Work to complete: In the material below, find each line with the string "energy" and copy it.
☆ ☆ ☆
Computed values

Sc6ZrS8 (Fm-3m), neutral S vacancy (5-fold site), 30-atom cell
functional: HSE06 hybrid DFT
DOS near E_F (about ±0.4 eV): 0.383 states/eV per atom

Bi2 S2 Se1 (No. 71)
functional: DFT (PBEsol)
average volume per atom: 29 Å³ per atom

Ba1 Bi1 F1 S2 (No. 129), (100) slab, d_slab = 10.5 Å
functional: SevenNet-l3i5 (machine-learned potential)
surface energy per unit area: 0.4 J/m²

sigma-Ni2P2O7, (010) slab, d_slab = 9.8 Å
functional: BEEF-vdW
remark: not the ground state
calculated bandgap energy: 0.8 eV

L12 VPd3
functional: PET-OMat-S (machine-learned potential)
B_0: 173 GPa
measured: VPd3 (I4/mmm): bulk modulus 180.3 GPa (ultrasonic sound velocities at 10 MHz)

In4Ga4Se5Te3 (Pm)
functional: HSE06+D3(BJ)
calculated largest energy gap near the Fermi level: 1.160 eV
calculated energy of the lowest unoccupied state relative to the highest occupied state: 1.160 eV

Fe1 La1 Mn1 Si2 (No. 119)
functional: DFT (PBEsol)
average volume per atom: 16 Å³ per atom

Au1 Bi1 Cu5 Sn5 (No. 1), v_Sn^{×} defect (site 1 of 5), supercell size: 24 atoms
functional: DFT (PBEsol)
DOS near E_F (about ±0.4 eV): 0.377 states/eV per atom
☆ ☆ ☆
Task response:
surface energy per unit area: 0.4 J/m²
calculated bandgap energy: 0.8 eV
calculated largest energy gap near the Fermi level: 1.160 eV
calculated energy of the lowest unoccupied state relative to the highest occupied state: 1.160 eV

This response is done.